One of the big changes with the new GED test come January will be that the exam is going online. Students will no longer have a pencil and paper option and will have to take the exam on a computer.
GED Testing Services vice president Nicole Chestang said online exams offer a lot of benefits to test-takers.
They’ll get their results the same day they take the exam.

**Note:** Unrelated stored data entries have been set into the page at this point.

Relaxed surfaces of Cu3Ga3Al2P2Se6 (I-43m)

Miller indices refer to the conventional cell with roughly a = 11.0 Å. A slab's termination, or an adsorbate's site, needn't be the most stable one. Unless it was free, the lattice is the bulk crystal's, which may come from another functional.

A (110) slab (8 Al, 12 Cu, 12 Ga, 8 P and 24 Se atoms), relaxed in r2SCAN+rVV10 with the first 32 atoms held:
64
Lattice="9.5717 0 0 -3.1906 9.0243 0 0 0 27.9034" pbc="T T F"
P 2.438 0 11.028
Al 4.847 0 11.028
Ga 1.544 2.183 11.028
P -0.813 2.298 11.028
Se 5.556 4.525 11.028
Al -1.616 4.57 11.028
Se 2.414 6.747 11.028
Ga 4.838 6.841 11.028
Ga 8.028 1.091 12.918
Ga -1.647 7.933 12.918
Se 5.605 1.139 13
Se 2.396 3.388 12.952
Cu 4.786 3.384 12.982
Cu 1.595 5.64 12.982
Se -0.795 5.664 13
P 5.569 7.875 13.018
Cu 4.786 0 14.935
Al 1.575 2.227 14.885
Se 8.747 2.25 14.924
Cu -1.595 4.512 14.935
Se 5.586 4.484 14.947
Se 2.366 6.762 14.947
Se -0.795 8.996 14.924
Al 4.765 6.739 14.986
Cu 7.976 1.128 16.889
Se 5.586 1.152 16.871
P 2.378 3.363 16.853
Se -0.776 5.651 16.871
Cu -1.595 7.896 16.889
Se 5.586 7.9 16.919
Ga 4.734 3.421 16.953
Ga 1.647 5.604 16.953
Se 5.523 4.448 6.696
Se 2.353 6.69 6.696
Se 8.683 2.18 7.075
Se -0.839 8.914 7.075
Al 4.461 6.309 7.561
Al 1.356 1.917 7.686
Cu 7.6 4.248 7.702
Cu 1.471 8.581 7.702
Cu 4.95 3.662 8.855
Cu 1.803 5.888 8.855
Ga 7.973 1.071 9.133
Se 5.557 1.226 9.074
Se 2.435 3.443 9.105
Se -0.696 5.648 9.074
P 5.551 7.85 9.054
Ga -1.648 7.875 9.133
Se 2.381 0.034 18.839
Se -0.761 2.256 18.839
P 5.652 4.557 18.815
P 2.412 6.848 18.815
Al 4.776 0.076 18.874
Ga 1.667 2.357 18.893
Al -1.521 4.529 18.874
Ga 4.79 6.773 18.943
Cu 7.742 0.745 20.271
Ga 4.537 3.206 20.312
Ga 1.51 5.347 20.312
Cu -1.878 7.547 20.271
Se 5.509 1.115 20.912
Se -0.786 5.565 20.912
P 2.346 3.318 20.964
Se 5.479 7.748 20.964

A (110) slab (8 Al, 12 Cu, 12 Ga, 8 P and 24 Se atoms), relaxed in r2SCAN+rVV10:
64
Lattice="9.5717 0 0 -3.1906 9.0243 0 0 0 29.7705" pbc="T T F"
Se 2.286 6.57 6.875
Se 5.661 4.468 7.067
Al 4.523 6.374 7.55
Cu 2.087 8.587 7.793
Se -0.802 5.542 8.804
P 2.322 3.347 8.858
Se 5.606 7.932 9.011
Se 5.566 1.322 9.124
Ga 4.598 3.605 9.059
Ga 1.597 5.531 9.109
Cu -1.658 7.562 9.503
Cu 7.809 0.941 9.557
Ga 1.734 2.491 10.909
Al -1.534 4.613 10.884
P 2.368 6.856 10.945
Se 2.378 0.118 10.977
Al 4.767 0.091 11.044
Se -0.705 2.358 11.035
P 5.63 4.561 10.977
Ga 4.722 6.73 11.031
Cu 7.982 1.195 12.927
Ga 4.742 3.49 12.879
Se -0.769 5.707 12.897
Ga 1.657 5.655 12.856
Cu -1.582 7.952 12.907
Se 5.595 7.968 12.908
Se 5.593 1.215 12.994
P 2.393 3.42 12.978
Cu -1.586 4.575 14.835
Al 4.769 6.795 14.844
Se 2.406 0.031 14.883
Cu 4.795 0.063 14.935
Al 1.579 2.283 14.926
Se 8.75 2.31 14.906
Se 5.597 4.543 14.888
Se 2.369 6.822 14.864
Se -0.788 5.727 16.777
Cu 1.6 5.708 16.844
P 5.584 7.932 16.793
Ga 8.038 1.142 16.914
Se 5.612 1.195 16.873
Cu 4.8 3.439 16.864
Se 2.405 3.456 16.862
Ga -1.639 8.002 16.891
Ga 1.532 2.218 18.74
Al -1.614 4.603 18.727
Se 2.486 6.87 18.735
P 2.44 0.049 18.794
P -0.823 2.344 18.825
Se 5.568 4.63 18.793
Al 4.848 0.101 18.887
Ga 4.925 7.003 18.862
Cu 1.427 5.453 20.213
Cu 4.723 3.05 20.267
Se -0.816 5.834 20.647
Ga 7.978 1.019 20.662
Ga -1.783 8.117 20.712
Se 2.416 3.42 20.76
P 5.513 7.859 20.912
Se 5.579 1.03 20.967
Cu -1.104 4.075 21.977
Al 1.332 1.862 22.221
Se -0.721 8.98 22.703
Se 8.667 2.058 22.896

A (100) slab (8 Al, 12 Cu, 12 Ga, 8 P and 24 Se atoms), relaxed in r2SCAN+rVV10:
64
Lattice="11.0524 0 0 0 11.0524 0 0 0 25.3717" pbc="T T F"
Se 9.526 0.186 7.605
Ga 0.819 0.212 7.914
Se 1.995 9.198 8.118
Se 4.429 1.702 8.184
Al 2.161 2.24 8.333
Al 8.788 9.141 8.324
Se 1.356 4.435 8.375
P 6.412 4.817 8.452
P 4.738 6.328 8.465
Se 9.746 7.042 8.474
Se 6.487 9.668 8.505
Cu 4.042 10.464 8.537
Ga 5.591 3.101 9.837
Ga 3.052 5.46 9.846
Ga 8.087 5.755 9.813
Cu 0.354 8.385 9.808
Ga 5.502 7.976 9.941
Cu 8.064 10.878 9.947
Cu 0.453 3.147 10.122
Cu 2.192 10.421 10.152
Se 9.643 4.268 11.1
Se 6.887 1.483 11.185
Se 1.516 6.805 11.229
Se 9.763 9.675 11.174
Se 1.422 1.336 11.267
Se 4.232 9.632 11.304
P 4.098 4.029 11.41
P 6.969 6.988 11.472
Al 8.335 2.863 12.499
Cu 0.058 5.459 12.624
Ga 5.485 5.511 12.566
Al 2.852 8.202 12.609
Cu 5.584 0.07 12.696
Al 8.378 8.38 12.71
Ga 11.012 0.019 12.753
Al 2.809 2.666 12.82
P 1.442 9.594 13.847
P 9.624 1.501 13.909
Se 9.758 6.95 14.015
Se 1.361 4.046 14.135
Se 6.948 4.193 14.051
Se 4.236 6.906 14.145
Se 7.042 9.777 14.091
Se 4.116 1.261 14.22
Cu 5.979 2.383 15.196
Cu 7.716 6.161 15.166
Cu 2.54 5.701 15.374
Ga 11.028 8.606 15.378
Ga 8.579 0.069 15.473
Ga 0.065 2.429 15.481
Cu 5.88 8.196 15.51
Ga 2.56 10.827 15.506
Cu 9.568 6.118 16.78
Se 0.961 6.914 16.813
Se 4.22 9.54 16.844
P 0.886 0.713 16.867
Se 6.882 1.095 16.944
P 10.265 10.254 16.854
Al 7.687 3.289 16.985
Al 3.261 7.442 16.997
Se 9.955 3.828 17.134
Se 7.521 7.384 17.201
Ga 6.346 5.318 17.404
Se 3.999 5.344 17.714

A (211) slab (12 Al, 18 Cu, 18 Ga, 12 P and 36 Se atoms), relaxed in r2SCAN+rVV10 with the first 40 atoms held:
96
Lattice="9.5717 0 0 0 15.6305 0 0 0 27.6764" pbc="T T F"
P 5.569 1.99 11.524
Se 5.586 5.891 11.55
Cu 7.976 5.861 11.546
Se 5.586 9.739 11.55
Cu 7.976 9.769 11.546
P 5.569 13.64 11.524
Ga 7.925 1.89 11.582
Ga 7.925 13.74 11.582
Se 8.777 3.896 12.646
Se 8.777 11.734 12.646
Al 1.657 0 12.674
P 8.819 0 12.674
Cu 1.595 3.908 12.674
Al 1.575 7.815 12.732
Se 8.747 7.815 12.687
Cu 1.595 11.723 12.674
Ga 4.838 1.89 13.765
Se 2.414 1.972 13.812
Se 2.396 5.843 13.825
Cu 4.786 5.861 13.802
Se 2.396 9.788 13.825
Cu 4.786 9.769 13.802
Se 2.414 13.658 13.812
Ga 4.838 13.74 13.765
Ga 7.925 0 14.856
Se 5.556 3.896 14.923
Al 7.956 3.857 14.901
Se 5.605 7.815 14.908
Se 5.556 11.734 14.923
Al 7.956 11.773 14.901
P 5.569 0 14.972
Ga 8.028 7.815 15.003
P 8.759 5.825 16.037
P 8.759 9.806 16.037
Se 8.777 1.924 16.062
Cu 1.595 1.954 16.058
Ga 1.544 5.925 16.094
Ga 1.544 9.706 16.094
Cu 1.595 13.677 16.058
Se 8.777 13.707 16.062
Se 5.264 11.638 7.948
Se 5.368 3.801 8.033
Ga 4.379 5.993 7.978
Se 5.435 0.06 8.089
P 5.542 7.977 8.122
Al 7.602 0.016 8.723
Cu 7.567 4.06 8.691
Cu 7.401 11.764 8.678
Ga 2.044 5.958 9.013
Al 7.659 7.66 9.034
Se 8.743 9.825 9.116
Se 8.75 2.03 9.211
Se 9.063 5.788 9.151
Se 8.741 13.633 9.207
Cu 1.425 2.034 9.832
Cu 1.396 13.687 9.821
Ga 1.414 9.725 9.865
Al 4.929 11.677 10.198
Ga 4.727 7.899 10.322
Se 2.436 0.03 10.369
Al 4.817 3.912 10.377
Se 2.42 4.008 10.449
Se 2.439 11.739 10.417
Ga 4.885 15.62 10.44
P 2.376 7.773 10.519
Se 2.363 0.031 17.096
Se 2.421 11.68 17.07
Se 2.297 3.913 17.204
P 2.432 7.815 17.214
Al 4.824 7.892 17.183
Cu 4.808 11.928 17.225
Cu 4.724 3.774 17.297
Al 4.701 15.47 17.268
Se 5.748 5.87 18.103
Se 5.814 9.868 18.118
Se 5.854 1.783 18.21
Cu 8.38 1.83 18.448
Ga 8.226 5.984 18.369
Ga 8.297 9.692 18.388
Cu 8.704 13.733 18.416
Se 5.011 13.659 18.849
Ga 1.507 7.819 19.45
Al 1.742 11.751 19.405
Ga 4.092 2.637 19.49
Ga 1.81 15.55 19.503
Al 1.355 3.881 19.551
Se 8.572 3.932 19.563
Cu 4.131 5.32 19.576
P 8.767 7.817 19.642
Se 8.892 11.718 19.566
Cu 4.278 9.775 19.724
Se 9.007 15.61 19.742
P 3.043 13.635 20.193
P 2.314 2.021 20.647
Se 2.243 5.807 20.727
Se 2.304 9.755 20.745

They’ll also be able to get copies of their transcript or take a practice GED exam to find out if they are ready.
GED data from Florida and other states shows students taking computer-based tests are finishing their studies quicker, more likely to pass the test and more likely to take the test again if they fail a section, Chestang said.
There’s a secondary reason the tests are going online: It’s tough to find a job that doesn’t require computer skills.
“Adults need basic computer skills to kind of be prepared for the most basic things in life today,” Chestang said, “such as searching for or applying for a job and in some states it’s the only way to access social services. So we want to make sure adults who are entering today’s workforce have those basic skills.”
Still, for adults taking the GED the computer is intimidating.
Hillsborough County teacher Travis McGinnis said he’s had to teach his students at Metropolitan Ministries how to use computers.
“Very nervous about it, because I’m not that used to a computer,” said Cynthia Williams, who is studying for the GED. “I’ve been practicing with my teenage children at home. They have been helping me. They know it all.”